5. Python implementation

from collections import defaultdict

def distribution(num_dice, faces):
    """
    Return a dictionary:
        sum -> number of ways
    """
    ways = {0: 1}

    for _ in range(num_dice):
        new_ways = defaultdict(int)

        for current_sum, count in ways.items():
            for face in range(1, faces + 1):
                new_ways[current_sum + face] += count

        ways = dict(new_ways)

    return ways

# Peter: 9 four-sided dice
peter = distribution(9, 4)

# Colin: 6 six-sided dice
colin = distribution(6, 6)

# Count winning outcomes
wins = 0

for p_sum, p_count in peter.items():
    for c_sum, c_count in colin.items():
        if p_sum > c_sum:
            wins += p_count * c_count

# Total outcomes
total = (4 ** 9) * (6 ** 6)

probability = wins / total

print(f"{probability:.7f}")

6. Code walkthrough

Distribution function

ways = {0: 1}

Before rolling any dice, there is exactly one way to obtain sum 0.

For each die:

for _ in range(num_dice):

we create a new distribution.

For every existing sum and every possible face:

new_ways[current_sum + face] += count

we add all combinations leading to the new total.

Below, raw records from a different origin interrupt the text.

Si(111) surface with Cl termination, reaction H2(g) + Cl* → H* + HCl(g) (exchange with a surface group; the two bonds swap partners) at a surface Si atom, slab model with a 1.15 nm² lateral cell by RPBE//r²SCAN+rVV10 (remark: not checked against measurements) => adsorption energy before reaction (negative if bound) 0.00 eV, reaction energy ΔE, separated reactants → separated products 0.39 eV, reaction energy excluding product desorption (separated reactants to adsorbed products) 0.44 eV, desorption energy E_des (gaseous product) -0.05 eV
otherwise H-covered Si(110), reaction SiH2Cl2(g) → SiHCl2* + H* (dissociative adsorption; SiHCl2 goes to the Ge atom and H to the Si atom) at two bonded surface atoms (bare Si and bare Ge), 1.25 nm² cell by RPBE//r²SCAN+rVV10 (remark: not checked against measurements) => adsorption energy before reaction (negative if bound) 0.27 eV, ΔE_rxn from the separated reactants to the product -1.19 eV
F-terminated α-quartz SiO2(0001) (9.7 F/nm²), etch step (*O)2SiF2 + COF2(g) → (*O)SiF3 + *OCOF (COF2 breaking the Si-O back bond), simulation box with 1.44 nm² in-plane area by RPBE//r²SCAN+rVV10 (remark: not checked against measurements) => reactant adsorption energy (negative if bound) 0.11 eV, reaction energy ΔEr (product relative to isolated reactants) 1.49 eV, reaction energy at the most favourable site found (product relative to separated reactants) 1.45 eV
H-precovered 4H-SiC(000-1) surface with bilayer steps, bare only where the reaction needs open sites, reaction SiCl4(g) → SiCl3* + Cl* (dissociative adsorption) at two neighbouring atoms of a step's edge (bare Si and bare Si), slab model with a 2.62 nm² lateral cell by RPBE//r²SCAN+rVV10 (remark: not checked against measurements; a structure isn't fully relaxed; its electronic state is in doubt) => adsorption energy before reaction (negative if bound) 0.19 eV, ΔE_rxn from the separated reactants to the product -1.81 eV
β-Si3N4(0001) with 6.0 NH2 and 6.0 NH per nm², etch step (*N)2(*NH)Si(SH) + HF(g) → (*N)2(*NH)SiF + H2S(g) (HF replacing SH), 1.50 nm² cell by RPBE//r²SCAN+rVV10 (remark: not checked against measurements) => reactant adsorption energy (negative if bound) -0.23 eV, overall reaction energy (isolated reactants to isolated products) -1.09 eV, final-state energy relative to the separated reactants (products still adsorbed) -1.10 eV, desorption energy E_des of the volatile product 0.01 eV
Ge(111) surface with Cl termination, reaction SiH4(g) + Cl* → H* + SiH3Cl(g) (exchange with a surface group; the two bonds swap partners) at a surface Ge atom, slab model with a 1.25 nm² lateral cell by HSE06-D3(BJ)//r²SCAN+rVV10 with a ωB97M-V cluster correction (remark: not checked against measurements) => adsorption energy before reaction (negative if bound) -0.16 eV, reaction energy ΔE, separated reactants → separated products -0.25 eV, reaction energy excluding product desorption (separated reactants to adsorbed products) -0.53 eV, desorption energy E_des (gaseous product) 0.28 eV
bare AlN(11-20) surface, reaction SiH4(g) → SiH3* + H* (dissociative adsorption; SiH3 goes to the N atom and H to the Al atom) at two bonded surface atoms (bare Al and bare N), slab model with a 1.07 nm² lateral cell by rev-vdW-DF2//r²SCAN+rVV10 (remark: not checked against measurements) => adsorption energy before reaction (negative if bound) -0.75 eV, ΔE_rxn from the separated reactants to the product -1.58 eV
hydroxylated monoclinic HfO2(-111), with 2.3 terminal OH and 2.3 bridging OH per nm², reaction OH* + EtSH → SEt* + H2O (surface group's replacement), 1.31 nm² cell by HSE06-D3(BJ)//r²SCAN+rVV10 (remark: not checked against measurements) => adsorption energy before reaction (negative if bound) -1.19 eV, reaction energy ΔE, separated reactants → separated products -0.14 eV, E(separated products, best site found) − E(separated reactants) -0.37 eV, reaction energy excluding product desorption (separated reactants to adsorbed products) -1.15 eV, desorption energy E_des (gaseous product) 1.01 eV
DFT results

At the G₀W₀@PBEsol level, CoFe2Rh in Fm-3m shows a G0W0/PBEsol hot-electron lifetime at 2 eV of 2.0 fs, a hot-electron inelastic scattering length at 2 eV by G0W0 starting from PBEsol of 1.6 nm, a hot-electron inelastic scattering length at 5 eV by G0W0 starting from PBEsol of 1.1 nm, a quasihole lifetime at 2 eV from one-shot GW on top of PBEsol of 4.9 fs, a PBEsol+G₀W₀ inelastic mean free path (IMFP) of 2 eV holes of 0.9 nm and a ratio of majority-spin to minority-spin electron inelastic mean free paths at 2 eV (G0W0 on PBEsol) of 18.1.
At the G₀W₀@PBEsol level, Fe3Ni2 in R-3m shows a G0W0/PBEsol hot-electron lifetime at 2 eV of 2.4 fs, a hot-electron inelastic scattering length at 2 eV by G0W0 starting from PBEsol of 0.9 nm, a hot-electron inelastic scattering length at 5 eV by G0W0 starting from PBEsol of 1.1 nm, a quasihole lifetime at 2 eV from one-shot GW on top of PBEsol of 2.3 fs, a PBEsol+G₀W₀ inelastic mean free path (IMFP) of 2 eV holes of 0.4 nm and a ratio of majority-spin to minority-spin electron inelastic mean free paths at 2 eV (G0W0 on PBEsol) of 29.3.
At the G₀W₀@PBEsol level, Fe3Hf in P63/mmc shows a G0W0/PBEsol hot-electron lifetime at 2 eV of 4.0 fs, a hot-electron inelastic scattering length at 2 eV by G0W0 starting from PBEsol of 0.6 nm, a hot-electron inelastic scattering length at 5 eV by G0W0 starting from PBEsol of 0.4 nm, a quasihole lifetime at 2 eV from one-shot GW on top of PBEsol of 3.5 fs, a PBEsol+G₀W₀ inelastic mean free path (IMFP) of 2 eV holes of 0.4 nm and a ratio of majority-spin to minority-spin electron inelastic mean free paths at 2 eV (G0W0 on PBEsol) of 4.4.
At the G₀W₀@PBEsol level, PoTe in Fm-3m (start: PBEsol) shows a G0W0/PBEsol hot-electron lifetime at 2 eV of 5.1 fs, a hot-electron inelastic scattering length at 2 eV by G0W0 starting from PBEsol of 5.6 nm, a quasihole lifetime at 2 eV from one-shot GW on top of PBEsol of 5.8 fs, a PBEsol+G₀W₀ inelastic mean free path (IMFP) of 2 eV holes of 6.2 nm and a hot-electron inelastic scattering length at 5 eV by G0W0 starting from PBEsol of 5.2 nm.
At the G₀W₀@PBEsol level, HgNbS2 in P63/mmc (start: PBEsol) shows a G0W0/PBEsol hot-electron lifetime at 2 eV of 11.2 fs, a hot-electron inelastic scattering length at 2 eV by G0W0 starting from PBEsol of 5.6 nm, a quasihole lifetime at 2 eV from one-shot GW on top of PBEsol of 3.2 fs, a PBEsol+G₀W₀ inelastic mean free path (IMFP) of 2 eV holes of 1.1 nm and a hot-electron inelastic scattering length at 5 eV by G0W0 starting from PBEsol of 0.9 nm.
According to G₀W₀@PBEsol, CoFe2 in P-3m1 has a G0W0/PBEsol hot-electron lifetime at 2 eV of 4.3 fs, a hot-electron inelastic scattering length at 2 eV by G0W0 starting from PBEsol of 1.2 nm, a hot-electron inelastic scattering length at 5 eV by G0W0 starting from PBEsol of 1.2 nm, a quasihole lifetime at 2 eV from one-shot GW on top of PBEsol of 5.1 fs, a PBEsol+G₀W₀ inelastic mean free path (IMFP) of 2 eV holes of 0.9 nm and a ratio of majority-spin to minority-spin electron inelastic mean free paths at 2 eV (G0W0 on PBEsol) of 24.5.
According to G₀W₀@PBEsol, AuCo3Fe8 in P4/mmm (start: PBEsol) has a G0W0/PBEsol hot-electron lifetime at 2 eV of 3.3 fs, a hot-electron inelastic scattering length at 2 eV by G0W0 starting from PBEsol of 1.0 nm, a quasihole lifetime at 2 eV from one-shot GW on top of PBEsol of 4.1 fs, a PBEsol+G₀W₀ inelastic mean free path (IMFP) of 2 eV holes of 0.5 nm, a hot-electron inelastic scattering length at 5 eV by G0W0 starting from PBEsol of 1.2 nm and a ratio of majority-spin to minority-spin electron inelastic mean free paths at 2 eV (G0W0 on PBEsol) of 37.6.
At the G₀W₀@PBEsol level, half-Heusler CoSbV (start: PBEsol) shows a G0W0/PBEsol hot-electron lifetime at 2 eV of 1.7 fs, a hot-electron inelastic scattering length at 2 eV by G0W0 starting from PBEsol of 0.9 nm, a quasihole lifetime at 2 eV from one-shot GW on top of PBEsol of 4.8 fs, a PBEsol+G₀W₀ inelastic mean free path (IMFP) of 2 eV holes of 0.6 nm and a hot-electron inelastic scattering length at 5 eV by G0W0 starting from PBEsol of 1.0 nm.
At the G₀W₀@PBEsol level, Mn3Ta2V in P-3m1 (start: PBEsol) shows a G0W0/PBEsol hot-electron lifetime at 2 eV of 6.5 fs, a hot-electron inelastic scattering length at 2 eV by G0W0 starting from PBEsol of 1.8 nm, a quasihole lifetime at 2 eV from one-shot GW on top of PBEsol of 6.1 fs, a PBEsol+G₀W₀ inelastic mean free path (IMFP) of 2 eV holes of 1.5 nm and a hot-electron inelastic scattering length at 5 eV by G0W0 starting from PBEsol of 0.7 nm.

DFT results

HSE03 run on Bi4ZnMgO12 (Pm, No. 6), (001) plane strained biaxially by -1.6% finished: theoretical bandgap energy = 0.74 eV
PBE+U run on Ga3Co2Eu (Cmcm, No. 63) finished: largest local spin magnetic moment μ_spin = 6.740 μ_B
r2SCAN meta-GGA run on ordered Hf0.5Zr0.5O2 (R-3m, No. 166), under an applied pressure of 1.5 GPa finished: wavenumber of the lowest-lying optical phonon at the Brillouin zone centre (negative if imaginary) = 109.2 cm^-1
r2SCAN meta-GGA run on ordered MgSe0.25Te0.75 (P-6m2, No. 187), using the Mn4SeTe3 cell parameters finished: theoretical bandgap energy = 0.80 eV
DFT (PBE) run on tungsten mononitride (I4/mmm, No. 139), (001) plane strained biaxially by -1.2% finished: density of electronic states g(E) within roughly 0.2 eV on either side of the Fermi level = 0.351 states/eV per atom, average in-plane stress (tensile positive) = -8.736 GPa
DFT (PBEsol) run on ZnSr2N2 (I4/mmm, No. 139) finished: V/N = 18.5 Å³ per atom [experimental value: volume 19.24 Å³/atom (diffraction)]
DFT (PBE) run on Al2Ga3InP6 (P-4m2, No. 115) (remark: doubtful: it includes the strain energy of another functional's geometry) finished: formation energy from the elements = -0.47 eV/atom
DFT (PBEsol) run on Al5Zn2Cu3 (Cm, No. 8), -1.2% [001] uniaxial strain finished: density of electronic states g(E) within roughly 0.2 eV on either side of the Fermi level = 0.250 states/eV per atom, elastic strain energy = 0.440 meV atom⁻¹, uniaxial tensile stress (negative in compression) = -0.801 GPa
r2SCAN meta-GGA run on anatase HfO2 (I41/amd), -0.5% biaxial strain in the (001) plane finished: elastic strain energy = 0.762 meV atom⁻¹, average in-plane stress (tensile positive) = -1.626 GPa
DFT (PBE) run on Zr2HfSiO8 (Pmm2, No. 25), using the HfZr2TiO8 cell parameters finished: average distance from each atom to its closest neighbor = 2.013 Å, average distance from the Si site to its 4 nearest neighbors = 1.952 Å
DFT (PBE) run on AlAgCo (P3m1, No. 156) finished: density of electronic states g(E) within roughly 0.2 eV on either side of the Fermi level = 0.738 states/eV per atom, mean Fermi speed = 3.230 10⁵ m/s, degree of spin polarisation around E_F = -43.59 %, largest local spin magnetic moment μ_spin = 1.047 μ_B
PBE+D3(BJ) run on SnTiS4 (P-3m1, No. 164), (0001) plane strained biaxially by -0.8% finished: V/N = 20.2 Å³ per atom
SCAN run on Ta2ZnSi (Pmmm), on the lattice of Ta2ZnGe finished: density of electronic states g(E) within roughly 0.2 eV on either side of the Fermi level = 0.423 states/eV per atom
GFN1-xTB (tight binding) run on 2H-Si0.5Ge0.5, uniaxially strained by -2.25% along [1-100], zero transverse strain finished: wavenumber of the lowest-lying optical phonon at the Brillouin zone centre (negative if imaginary) = 59.60 cm^-1
PBE+D3(BJ) run on TaSTe (R3m, No. 160), using the MoSTe cell parameters finished: wavenumber of the lowest-lying optical phonon at the Brillouin zone centre (negative if imaginary) = 122.1 cm^-1
GW (G0W0 from PBE) run on lead metastannate (Amm2, No. 38) finished: theoretical min. direct gap = 3.151 eV [experimental value: PbSnO3 (Fd-3m): band gap 2.8 eV (powder, UV-vis diffuse reflectance)]
PET-OMat-S (machine-learned potential) run on Cu3Au-type Cu3Pd, (001) plane strained biaxially by -2% finished: V/N = 12.6 Å³ per atom [experimental value: unstrained Cu3Pd (Pm-3m): volume 12.56 Å³/atom (diffraction)]
DFT (PBE) run on Ag3CuAl8 (C222), +1.6% biaxial strain in the (001) plane (remark: doubtful) finished: elastic strain energy = 3.805 meV atom⁻¹
PET-MAD-S 1.6+D3(BJ) (machine-learned potential) run on MoWSSe3 (Pmn2_1, No. 31) finished: V/N = 20.1 Å³ per atom
PET-OMAD-S (machine-learned potential) run on AlNb6As (Pm-3, No. 200) finished: longitudinal wave speed c_L in a polycrystal = 5.382 km/s, polycrystalline shear wave velocity = 2.809 km/s, elastic-constant Debye temperature T_D = 365.4 K
DFT (PBE) run on HfBaGe2Cl (Cc, No. 9), -1.2% [100] uniaxial strain finished: density of electronic states g(E) within roughly 0.2 eV on either side of the Fermi level = 0.418 states/eV per atom, elastic strain energy = 0.703 meV atom⁻¹, uniaxial tensile stress (negative in compression) = -0.567 GPa
WC run on ordered Mg0.5Zn0.5O (Pmn2_1, No. 31) finished: theoretical min. direct gap = 1.909 eV [experimental value: Mg0.5Zn0.5O (alloy, P63mc): band gap 4.5 eV (film)]
r²SCAN+D3(BJ) run on Rb2AgSbCl6 (Fm-3m), -1.2% biaxial strain in the (111) plane finished: average electron effective mass = 0.36 m0
PET-MAD-S 1.6 (machine-learned potential) run on platinum silicide (P6_3mc, No. 186) (remark: doubtful: it relaxed to a cell whose proportions differ from the given one's by over 8%) finished: V/N = 19.6 Å³ per atom [experimental value: PtSi (Pnma): volume 14.95 Å³/atom (diffraction)]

This performs the convolution of distributions.

After all dice are processed:

return ways

contains the exact number of ways to obtain every total.

7. Verifying correctness on a small case

Suppose both players roll one standard six-sided die.

Then:

total outcomes = $36$,
winning outcomes for player A are:

$$5+4+3+2+1 = 15.$$

Hence:

$$\Pr(A>B)=\frac{15}{36}=\frac{5}{12}\approx 0.4166667.$$

The same dynamic-programming code reproduces this exactly, confirming the method.

8. Final verification

Peter rolls many dice with lower variance, centered around:

$$9 \times 2.5 = 22.5.$$

Colin’s average is:

$$6 \times 3.5 = 21.$$

Peter’s mean is slightly higher and his totals are more concentrated, so a probability a bit above $0.5$ is reasonable.

The computed value is:

$$0.5731441$$

which matches the expected magnitude.

Answer: 0.5731441

Project Euler Problem 205